◆ **PASSAGE**
Tony Kushner's epic play in two parts, Angels in America, rocked my world when I saw the original production on Broadway. Mike Nichols' film made for HBO a couple of years ago has quite a cast - Meryl Streep, Al Pacino, Emma Thompson, Jeffrey Wright, and Ben Schenkman are all magnificent. In some ways this piece is really made for the live theater. It's poetic language is like an operatic aria, it's fantasy works better with rolling platforms and when you can see the wires on which the angel flies in. It's virtuosic flights of fancy - bringing together Roy Cohn (the lawyer) with the ghost of Ethel Rosenberg (whom he helped condemn to death for treason), she sings him a lullaby in Yiddish as he dies of AIDS - have a, well... theatricality about them. They're loud, un-real, or really anti-real, deliciously so, and the million dollar crane shots of the Bethesda fountain in Central Park and the trip to the Antarctica in Harper's mind (Harper is the valium-popping wife of a mormon, Republican lawyer who figures out he is gay - you see what I mean?) well those shots seem wrong. Unlike Sunday Bloody Sunday, this film does not try to be verite, the shots are more rhapsodic. But its cinematic story telling is fairly conventional and somehow in trying to show what these fantasies "really look like," they end up looking silly. This might have been a very different film if someone like Michel Gondry (The Science of Sleep) had directed it. But most of the acting is so wonderful I found myself moved and captivated by this visionary work all over again, especially in Part II where the film seemed to find its footing. Or maybe I just got used to it.

Angels in America, like Sunday Bloody Sunday, is looking at a world where the old stories about life and love aren't holding up any more. Roy Cohn cannot live the lie of being straight with Kaposi's sarcoma lesions all over him. Joe Pitt, the Republic mormon lawyer cannot come out to himself, but his wife knows he does not love her. Her loneliness turns into anxiety about the ozone layer and finally to psychosis. Joe comes out to his mother in a moment of desperation on a pay phone and she comes to New York a world completely alien to her life as a mormon in Utah. But the beautiful thing about this work is that no one is who you think they will be. Republicans are not all straight, mormon moms are not gay-hating religious fanatics unable to survive in the big city, drag queens are nurses AND can hold a serious political conversation, sick men with AIDS can be prophets, the fearful can be courageous, and the dying can come back to life. If you have an expectation about how life is supposed to turn out, prepare for it to be broken, and beautifully. Because is you have to be traumatized, it might as well be gorgeous.

This film too ends with the central characters breaking the "fourth wall" and speaking to their contemporary audience, here it is a little less startling because a theatrical language has been established, but it is still unusual for film. These thematically similar but stylistically diverse films both use this technique because they were trying to help their own day's audience see a social revolution they were a part of. It was moving to observe how, no matter what that particular time looked like, the way humans experience change doesn't change. A society may plan a revolution, or one may erupt, but in each person an evolution must occur in its own fashion, usually with some pain and some blood. Even though it was unintentional, I found it fascinating to watch these two films side by side - one slice-of-life, the other high fantasy. They both tell us that world has not yet arrived. It will continue to change. Continue to surprise us.

◆ **TASK OBJECTIVE**
Use the review of Angels in America to answer these:
1. Who directed the film version made for HBO?
2. On what kind of phone does Joe come out to his mother?
3. What do the central characters break at the end of the film?

◆ **DATA**
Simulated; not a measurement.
{"film": "Mo3Si", "face": "Mo₃Si(110)", "precursor": "MoBr4", "co_reactants": ["SiH2I2"], "about": "A calculated cycle of thermal atomic layer deposition (ALD), in growth on one face of the film itself, so it says nothing of nucleation on another material. Its values are calculated, and use a measurement only where they say so. The precursor and the process may never have been tried, and volatility wasn't calculated. * marks an adsorbed species, (g) a gas and (s) a solid. Formulas show which atoms are joined, and no multiple bonds.", "caveat": "In rev-vdW-DF2's tests of this slab with Cl, CO and an adatom, a finer k-mesh than the energies' moved an energy of adsorption by up to 0.008 eV (0.5%), a wider cell (where the site was the same) by 0.005 eV (0.3%), and more held layers by 0.05 eV (3.1%), where the percentages are of those energies' mean size.", "series": ["Thermal ALD on Mo₃Si(110) with SiH2I2, in which the metal's precursor changes", "Thermal ALD on Mo₃Si(110) from MoBr4, in which the co-reactant changes", "Thermal ALD from MoBr4 and SiH2I2, in which the film or its face changes"], "conditions": "MoBr4 at 10 Pa for 2 s, then SiH2I2 at 100 Pa for 10 s, each followed by 5 s in vacuum.", "method": {"slab": "The slab was cut from the crystal at rev-vdW-DF2's lattice (a = 4.891 Å), and is 6.7 Å thick, with its lowest 44% of atoms held and Si outermost. In rev-vdW-DF2 it had the lowest surface energy of 15 endings of 5 low-index faces that aren't polar, each in its smallest cell, at chemical potentials midway between those of the film's equilibria with its two neighbouring solids.", "dft": "Plane-wave PAW DFT in our DFT code. Each adsorbed fragment and each step was calculated alone on a slab about 11 to 14 Å wide. Learned potentials proposed poses and paths, and rev-vdW-DF2 gave the structures and the adsorbates' harmonic vibrations. r²SCAN+rVV10, optB88-vdW and RPBE are single points on those. optB88-vdW is close kin to rev-vdW-DF2, so their agreement shows little. RPBE has no dispersion, and can leave a molecule unbound on those structures, which acts as a false barrier to its landing, so its kinetics means little for bulky precursors.", "network": "The steps were listed by rule: the loss of each ligand, the scissions of small fragments, chosen transfers of H and of ligands, and the ways to volatile products. A step outside that list may be faster. A metal complex or silane that any of our cycles doses is taken only in the pose in which it lands, even where a step makes it on the face. Some have a form that is lower by 0.2 to about 2 eV, so such a step can be far too slow.", "rates": "Harmonic transition-state theory, on the adsorbates' own modes less a saddle's lowest, with those under 50 cm⁻¹ raised to that, and ideal gases with their full entropy. There's no tunnelling, and equivalent paths count once. Diffusion and a molecule's landing in its adsorbed state are assumed to have no barrier. An atom joins or leaves a solid, with no barrier, as a bare adatom. On a flat face a lone one usually lies well above the solid, so the last ligand may leave more easily at a real step or island. A metal atom can also do so with one of the face's O, as at a kink, and in a further run with one halogen. Either can give etching, which may or may not be real. Where DFT's layers of a compound film's own elements, or of Al or Zn, gather into islands, atoms also pass straight between those and the solids, which can speed etching as well as growth, though a step's values are a lone adatom's. Other atoms first have to leave theirs.", "simulation": "Our own mean-field rate equations, with 15 sites a nm² and nothing fitted to measurements, ran from the clean face until the cycles repeated, or for 20 to 100 cycles. A longer run, or shorter time steps, can change an outcome, even one that isn't marked as still changing. By-products never return, one with a metal, Si or B but no C or H leaves no faster than its vapour pressure in that functional allows (where it isn't also a reactant, and the calculated solids and 100 Pa of O2 can make it up; RPBE's is often many powers of ten above the others', and can give false etching), and the face keeps its structure. In a cycle, residues stay on top and block the face, and a solid that their chemical potentials favour is only noted. The precursor was also run by itself, on the steps that all its cycles on this face share, and once more with its metal's carbides, nitrides, oxides and phosphides free to grow and one atomic layer of the film within reach. Any carbon of its own can also become graphite, with no barrier, in a third such run, and in no other. No other solid has a surface of its own, so the model can miss the growth of an oxide that ends a real window. The metal and each calculated compound of the film's two elements can grow, with no barrier to nucleation or to mixing, though a bare metal atom reaches a compound only through its pure solid, and one atomic layer of the earlier film can react in each cycle, or in the whole of a reactant's run by itself. Many windows rest on that depth: with four layers, the growth or the precursor used moved by over 10%, at the usual dose or a hundredfold one, at 59% of 1,936 points in compounds' windows in rev-vdW-DF2. Si or B that nothing takes up stays adsorbed, so its dose limits itself by assumption.", "crowding": "A fragment's binding weakens as in DFT's layers of it, or of one with the same two or more atoms other than H, and steeply beyond the densest, which a small cell can make too sharp for a large ligand. Any other, and NH3, is raised by the layer's spreading pressure times its van der Waals footprint, and if it's volatile by at most its binding. A gas with a calculated vapour pressure counts as volatile above 1e-4 Pa, a sharp switch that can itself set an onset. A metal complex's saddle is raised as its reactants are, and any other by the mean of its two sides. There are no hydrogen bonds between unlike species, so NH3 and H2O are hindered too much. In 267 of our rev-vdW-DF2 calculations of a fragment or a saddle in a layer of another, made after this rule was chosen, the mean rise was 0.60 eV, and 0.93 eV by this rule, whose mean error was 0.45 eV (68% of the rises' mean size). 67% of those layers were of O, H, NH or Cp, and 89% on pure metals. A full layer can jam, since a step's products need their whole size in it, which can give a false lack of growth. Growth can be very sensitive to those sizes: making one residue 7% smaller cut one cycle's a hundredfold, and giving fragments that differ only in H their own sizes, in place of one, moved some onsets by over 200 K, in several functionals alike. The model also assumes that H crowds only H, that bare metal atoms crowd only each other, that a co-reactant's own O, N, halogen, Si, B, Al or Zn species crowd only each other (but for O beside a halide or oxide precursor), and that all the rest crowd each other. In DFT's layers those groups do crowd each other. The assumption stands in for a real layer's defects and for reactions on top of it, so the groups' amounts can add up to more than a real face holds. One further run has a single group."}, "checks_against_measurements": ["This model missed our pass mark against published processes (70% of each outcome right, and temperatures within 50 K, better than guessing their median and 75% in order). So did an earlier version, whose cases guided its changes. It ran at its own doses, on flat faces, and is fitted to no case, but wasn't built blind to any. Growth counted, self-limited or not, at any temperature that the paper tried, unless one foreign solid stayed favoured. The figures are rev-vdW-DF2's. Its new cases are too few for a pass. Of 6 processes that grew the metal, it grew it in 3, but all of those are just old cases with one more dose. In 6 that grew an oxide or a nitride, it grew no metal, but nothing else either. For 7 precursors, its temperatures of decomposition were a mean 226 K from the published ones (43% of the absolute temperature; +162 K with its sign), or 123 K (24%; +37 K) if their carbon can become graphite, against 85 K for guessing their median. Many of the published ones are only upper bounds, and one is disputed. On the old cases, which are no test of the changes, it grew the metal in 19 of the 24 that did (RPBE in 4, and 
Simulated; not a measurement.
{"material": "amorphous SiO₂/largely crystalline HfO₂ with an oxide layer of 75% Ca and 25% Na", "family": "dipole layers between amorphous silica and largely crystalline hafnia", "design": {"dopant": "Ca", "codopant": "Na", "share": 25}, "added_cations_1e14_per_cm2": {"Ca": 5.44, "Na": 1.81}, "method": "Learned potentials made this structure. NEP89 quenched the two films, and PET-MAD relaxed them, and then, with every mass set to 25 u, melted the middle of the stack at 5000 K, held it at 3200 K for 4.5 ps, cooled it to 1400 K in 9 ps and then to 100 K, and relaxed it. r²SCAN at 500 eV (PAW, Γ point, dipole correction) then relaxed it for up to 12 steps, towards 0.12 eV/Å. Atoms tagged 0 stayed where the potentials put them, and those tagged 2 moved as one body. The undoped stacks' and crystalline oxides' values were calculated beforehand in the DFT code, with the same PAW files. A threshold shift is the vacuum step of a blank, which is the same stack with a layer of HfO₂, less this stack's.", "check_against_measurements": "This method missed its check: for six elements, differences between mean shifts were 0.32 V off, where 0.25 was allowed and predicting no change gives 0.44. That supports a large change's direction, and not its size. The other quantities are unchecked. No measured shift was compared for Ca. No measured shift was compared for Na.", "limits": "There is no silicon channel, gate metal or fixed charge, and the layer was put at the interface by hand. The potentials have no explicit long-range electrostatics. PET-MAD's energies favour large dipoles more than r²SCAN's do, so it probably exaggerates differences between layers. The slab's free faces can set its gap. The melt's height is fixed by an assumed volume for each oxide, which the added thickness mostly repeats.", "note": "This is one small glass. Its step scatters from glass to glass by 0.6 to 1.2 V, depending on the layer, so only the mean of many is a prediction. A state's shares are as the DFT code divides it among the atoms, and another division would give other shares.", "zero_of_the_shifts": "The blank only adds HfO₂ to HfO₂, which should shift nothing, yet its vacuum step lies 0.26 ± 0.05 V from that of the stack with no layer, for an unknown cause. So the zero of these shifts is unsure by about that much, and those from the blank were mostly more negative than the measured ones.", "threshold_shift_of_all_cells_V": {"mean": -1.138, "standard_error": 0.086, "cells": 128, "mean_from_the_stack_with_no_layer": -0.874}, "r2SCAN": {"vacuum_step_hafnia_less_silica_eV": 1.415, "slab_gap_eV": 2.893, "highest_filled_state_shares": {"Si": 0.0, "O": 0.96, "Hf": 0.04, "Ca": 0.0, "Na": 0.0}, "lowest_empty_state_shares": {"Si": 0.25, "O": 0.72, "Hf": 0.0, "Ca": 0.01, "Na": 0.02}, "threshold_shift_V": -3.332, "largest_force_left_eV_per_angstrom": 0.091, "dopants": {"Ca": {"effective_coordination_number": 5.49, "oxygen_bond_angstrom": 2.387, "share_of_its_oxygens_on_Si": 0.52, "share_of_its_oxygens_on_Hf": 0.66}, "Na": {"effective_coordination_number": 4.93, "oxygen_bond_angstrom": 2.339, "share_of_its_oxygens_on_Si": 1.0, "share_of_its_oxygens_on_Hf": 0.2}}, "Si_O_Si_bridges": 44, "oxygens_on_one_Si": 10, "O_O_bonds": 0}, "structure_from_the_learned_potentials": {"cell_angstrom": [10.5, 10.5, 28.0], "elements": "Si Si O O Si O Si O O O O O Si O O O Si O O O O Si O O Si O O O O O Si O O O O O O Si O O Si O O O Si O O O O O O Si O Si O O O Si O Si Si O Si Si Si Si Si O Si O Si O O O O Hf O Hf O O Hf O O Hf Hf Hf O Hf Hf O Hf O O O O O O O O Hf Hf O O O Hf Hf O Hf O O O O O Hf O O Hf Hf O O O Hf O O O O O Hf O O O Hf Hf O O O O Hf Hf Hf O O O O Ca Ca O Ca Ca Ca O Na O Ca O O Na O O", "tags": "111011001010100101001111001110011000111011100111001000000111101000000110222122221111121121111222212122212212221121122211112111211122212211212121111111111111111", "positions_angstrom": [[0.896, 7.87, 10.166], [1.783, 3.087, 12.729], [9.79, 7.689, 9.78], [8.092, 8.083, 7.61], [0.205, 2.887, 8.889], [4.207, 7.479, 16.827], [3.524, 4.917, 7.635], [3.116, 3.634, 6.691], [1.92, 8.461, 9.081], [4.098, 6.416, 5.143], [2.365, 4.078, 11.51], [0.769, 2.7, 5.714], [1.618, 10.346, 12.057], [2.774, 8.664, 6.113], [2.64, 6.227, 7.276], [6.852, 4.035, 10.451], [5.498, 5.743, 5.776], [0.562, 4.338, 9.504], [1.29, 6.825, 5.188], [4.812, 10.078, 5.707], [6.417, 6.69, 10.321], [1.877, 4.924, 10.223], [6.184, 8.742, 12.152], [2.714, 10.379, 10.676], [6.309, 0.128, 5.902], [5.06, 5.32, 7.282], [2.457, 9.786, 13.313], [1.49, 6.424, 10.619], [3.203, 4.694, 9.234], [6.863, 2.955, 7.345], [2.055, 2.389, 6.67], [5.462, 2.07, 9.518], [0.139, 3.067, 12.448], [10.346, 6.828, 7.529], [1.585, 2.335, 8.228], [8.13, 5.674, 8.623], [0.041, 0.457, 12.162], [6.935, 2.388, 10.763], [5.017, 4.181, 13.194], [6.619, 6.899, 5.719], [9.91, 1.844, 11.613], [0.878, 8.777, 11.497], [4.463, 8.503, 10.163], [3.594, 10.123, 8.142], [2.75, 7.057, 5.882], [8.617, 5.663, 11.403], [4.542, 6.628, 12.128], [5.911, 2.043, 12.058], [6.418, 1.572, 5.142], [9.166, 7.465, 5.288], [10.377, 1.87, 10.061], [3.431, 10.082, 6.536], [10.021, 4.987, 5.777], [7.791, 7.989, 6.002], [2.642, 0.963, 6.172], [6.151, 4.342, 5.168], [6.517, 0.387, 7.486], [5.393, 7.61, 11.221], [7.749, 1.606, 9.529], [3.226, 9.334, 9.519], [5.651, 2.762, 13.61], [9.66, 3.036, 7.697], [7.554, 5.493, 10.221], [9.029, 7.041, 8.449], [10.364, 6.546, 5.918], [6.956, 3.012, 5.712], [6.589, 1.735, 8.372], [8.534, 3.008, 5.315], [9.867, 3.431, 6.123], [8.362, 2.285, 11.791], [6.654, 8.672, 13.811], [7.341, 9.453, 5.449], [5.9, 7.382, 22.852], [8.292, 9.131, 20.844], [3.093, 0.382, 22.799], [7.154, 4.271, 16.249], [5.571, 2.132, 21.041], [9.709, 0.378, 21.33], [5.9, 0.382, 22.852], [3.043, 9.133, 20.842], [1.342, 5.334, 15.541], [4.421, 2.101, 16.971], [9.63, 10.416, 18.726], [3.398, 2.168, 18.7], [10.061, 2.8, 17.754], [7.044, 9.131, 22.429], [6.237, 10.123, 14.382], [5.449, 0.592, 16.147], [4.458, 7.382, 21.325], [4.644, 1.71, 14.325], [0.211, 9.167, 17.468], [8.755, 5.566, 16.939], [0.518, 7.197, 16.254], [5.571, 5.631, 21.04], [3.042, 2.133, 20.843], [0.651, 0.379, 22.855], [3.042, 5.635, 20.843], [0.286, 3.739, 16.221], [8.341, 3.883, 22.804], [8.172, 5.918, 18.827], [1.796, 5.629, 22.43], [5.9, 3.883, 22.854], [0.321, 9.13, 21.042], [2.493, 5.296, 17.231], [7.045, 5.631, 22.43], [1.796, 2.13, 22.43], [2.315, 1.608, 12.308], [7.045, 2.131, 22.43], [0.65, 3.88, 22.858], [3.091, 3.882, 22.798], [8.784, 8.575, 16.861], [6.416, 10.188, 17.644], [8.292, 2.133, 20.846], [4.676, 5.924, 14.206], [9.758, 7.3, 19.182], [3.092, 7.382, 22.801], [9.708, 7.38, 21.33], [4.459, 3.883, 21.326], [4.268, 7.181, 19.25], [3.835, 10.064, 16.344], [6.489, 4.975, 18.068], [4.48, 5.668, 17.769], [0.32, 5.63, 21.043], [0.942, 10.21, 16.057], [4.145, 3.969, 19.154], [9.729, 4.148, 19.14], [0.32, 2.13, 21.045], [3.876, 8.9, 18.276], [8.233, 2.722, 16.99], [1.566, 2.045, 17.949], [0.652, 7.38, 22.855], [1.797, 9.128, 22.429], [9.708, 3.879, 21.331], [7.035, 7.511, 18.851], [8.341, 7.382, 22.804], [8.341, 0.38, 22.802], [10.227, 5.993, 14.127], [7.867, 9.246, 18.591], [4.46, 0.383, 21.327], [9.012, 6.953, 15.512], [5.57, 9.133, 21.039], [4.135, 0.329, 19.173], [8.292, 5.634, 20.845], [5.143, 4.913, 15.909], [4.534, 0.133, 12.734], [8.734, 4.277, 13.308], [7.627, 5.577, 14.757], [1.453, 6.317, 19.021], [2.288, 1.578, 15.703], [9.613, 7.404, 12.389], [2.788, 6.32, 14.496], [3.253, 1.982, 9.93], [1.955, 8.555, 18.251], [2.518, 8.51, 15.285], [5.668, 7.601, 14.454], [2.037, 3.597, 14.208], [4.716, 4.616, 11.062], [8.216, 8.23, 13.932], [6.979, 2.957, 14.502]]}, "structure_after_r2SCAN": {"cell_angstrom": [10.5, 10.5, 28.0], "elements": "Si Si O O Si O Si O O O O O Si O O O Si O O O O Si O O Si O O O O O Si O O O O O O Si O O Si O O O Si O O O O O O Si O Si O O O Si O Si Si O Si Si Si Si Si O Si O Si O O O O Hf O Hf O O Hf O O Hf Hf Hf O Hf Hf O Hf O O O O O O O O Hf Hf O O O Hf Hf O Hf O O O O O Hf O O Hf Hf O O O Hf O O O O O Hf O O O Hf Hf O O O O Hf Hf Hf O O O O Ca Ca O Ca Ca Ca O Na O Ca O O Na O O", "tags": "111011001010100101001111001110011000111011100111001000000111101000000110222122221111121121111222212122212212221121122211112111211122212211212121111111111111111", "positions_angstrom": [[0.865, 7.885, 10.13], [1.696, 3.065, 12.66], [9.756, 7.704, 9.768], [8.092, 8.083, 7.61], [0.201, 2.886, 8.891], [3.931, 7.449, 16.608], [3.524, 4.917, 7.635], [3.116, 3.634, 6.691], [1.832, 8.496, 9.004], [4.098, 6.416, 5.143], [2.303, 4.07, 11.473], [0.769, 2.7, 5.714], [1.551, 10.355, 12.016], [2.774, 8.664, 6.113], [2.64, 6.227, 7.276], [6.856, 3.99, 10.415], [5.498, 5.743, 5.776], [0.544, 4.35, 9.469], [1.29, 6.825, 5.188], [4.812, 10.078, 5.707], [6.35, 6.612, 10.258], [1.853, 4.939, 10.202], [6.026, 8.697, 12.014], [2.721, 10.321, 10.658], [6.309, 0.128, 5.902], [5.06, 5.32, 7.282], [2.371, 9.811, 13.278], [1.476, 6.445, 10.554], [3.182, 4.693, 9.216], [6.863, 2.955, 7.345], [2.055, 2.389, 6.67], [5.409, 2.094, 9.424], [0.058, 3.063, 12.377], [10.346, 6.828, 7.529], [1.585, 2.335, 8.228], [8.13, 5.674, 8.623], [-0.043, 0.426, 12.123], [6.902, 2.356, 10.761], [4.796, 4.118, 13.052], [6.619, 6.899, 5.719], [9.841, 1.816, 11.587], [0.846, 8.791, 11.449], [4.399, 8.381, 9.983], [3.594, 10.123, 8.142], [2.75, 7.057, 5.882], [8.59, 5.648, 11.358], [4.377, 6.554, 11.954], [5.797, 1.993, 11.95], [6.418, 1.572, 5.142], [9.166, 7.465, 5.288], [10.319, 1.864, 10.032], [3.431, 10.082, 6.536], [10.021, 4.987, 5.777], [7.791, 7.989, 6.002], [2.642, 0.963, 6.172], [6.151, 4.342, 5.168], [6.517, 0.387, 7.486], [5.282, 7.532, 11.105], [7.706, 1.55, 9.538], [3.174, 9.294, 9.474], [5.458, 2.722, 13.48], [9.66, 3.036, 7.697], [7.527, 5.461, 10.196], [9.029, 7.041, 8.449], [10.364, 6.546, 5.918], [6.956, 3.012, 5.712], [6.589, 1.735, 8.372], [8.534, 3.008, 5.315], [9.867, 3.431, 6.123], [8.287, 2.213, 11.791], [6.476, 8.624, 13.682], [7.341, 9.453, 5.449], [5.581, 7.386, 22.611], [7.973, 9.135, 20.604], [2.773, 0.385, 22.558], [6.885, 4.233, 16.087], [5.252, 2.136, 20.8], [9.39, 0.382, 21.089], [5.58, 0.386, 22.611], [2.724, 9.137, 20.602], [1.114, 5.272, 15.386], [4.19, 2.086, 16.774], [9.354, 10.422, 18.473], [3.096, 2.172, 18.47], [9.779, 2.771, 17.527], [6.724, 9.135, 22.188], [6.084, 10.081, 14.246], [5.225, 0.575, 16.003], [4.139, 7.386, 21.084], [4.459, 1.65, 14.156], [-0.078, 9.143, 17.257], [8.471, 5.505, 16.753], [0.258, 7.118, 16.115], [5.252, 5.635, 20.799], [2.723, 2.137, 20.602], [0.331, 0.382, 22.614], [2.723, 5.639, 20.602], [-0.07, 3.723, 15.944], [8.021, 3.887, 22.563], [7.863, 5.909, 18.618], [1.476, 5.633, 22.189], [5.58, 3.887, 22.613], [0.001, 9.134, 20.801], [2.222, 5.259, 17.053], [6.726, 5.635, 22.189], [1.476, 2.133, 22.189], [2.196, 1.592, 12.168], [6.725, 2.135, 22.19], [0.331, 3.884, 22.617], [2.772, 3.885, 22.557], [8.503, 8.538, 16.634], [6.138, 10.154, 17.498], [7.973, 2.137, 20.605], [4.443, 5.887, 14.051], [9.426, 7.334, 18.93], [2.773, 7.386, 22.56], [9.388, 7.383, 21.089], [4.14, 3.887, 21.085], [3.963, 7.167, 19.021], [3.608, 10.043, 16.154], [6.207, 4.937, 17.892], [4.219, 5.652, 17.598], [0.001, 5.634, 20.802], [0.662, 10.122, 15.804], [3.841, 3.969, 18.919], [9.466, 4.135, 18.894], [0.0, 2.134, 20.804], [3.606, 8.9, 18.077], [7.941, 2.667, 16.807], [1.288, 2.02, 17.665], [0.332, 7.383, 22.614], [1.477, 9.132, 22.188], [9.389, 3.883, 21.09], [6.712, 7.49, 18.596], [8.022, 7.386, 22.564], [8.022, 0.384, 22.562], [10.023, 5.967, 13.97], [7.601, 9.202, 18.405], [4.14, 0.387, 21.086], [8.772, 6.9, 15.37], [5.251, 9.136, 20.798], [3.811, 0.334, 18.933], [7.973, 5.638, 20.604], [4.882, 4.882, 15.731], [4.443, 0.044, 12.634], [8.632, 4.232, 13.287], [7.38, 5.537, 14.57], [1.154, 6.309, 18.801], [2.074, 1.41, 15.511], [9.531, 7.414, 12.323], [2.544, 6.262, 14.286], [3.248, 1.951, 9.977], [1.687, 8.55, 17.991], [2.295, 8.428, 15.182], [5.45, 7.566, 14.279], [1.932, 3.516, 14.15], [4.713, 4.556, 10.94], [8.029, 8.177, 13.775], [6.78, 2.925, 14.356]]}, "run_times": ["melt and quench of 2 cells with the learned potential PET-MAD, 64 runs (159 atoms): 2,047 to 5,089 s each on 4 vCPUs (AMD EPYC, Intel Xeon).", "r²SCAN relaxation, 128 runs (159 atoms): 94 to 1,174 s each on 16 vCPUs (AMD EPYC, Intel Xeon).", "HSE06 single point, 4 runs (159 atoms): 416 to 817 s each on 16 vCPUs (AMD EPYC, Intel Xeon)."]}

◆ **ANSWER BOX**
1. Mike Nichols
2. A pay phone
3. The "fourth wall"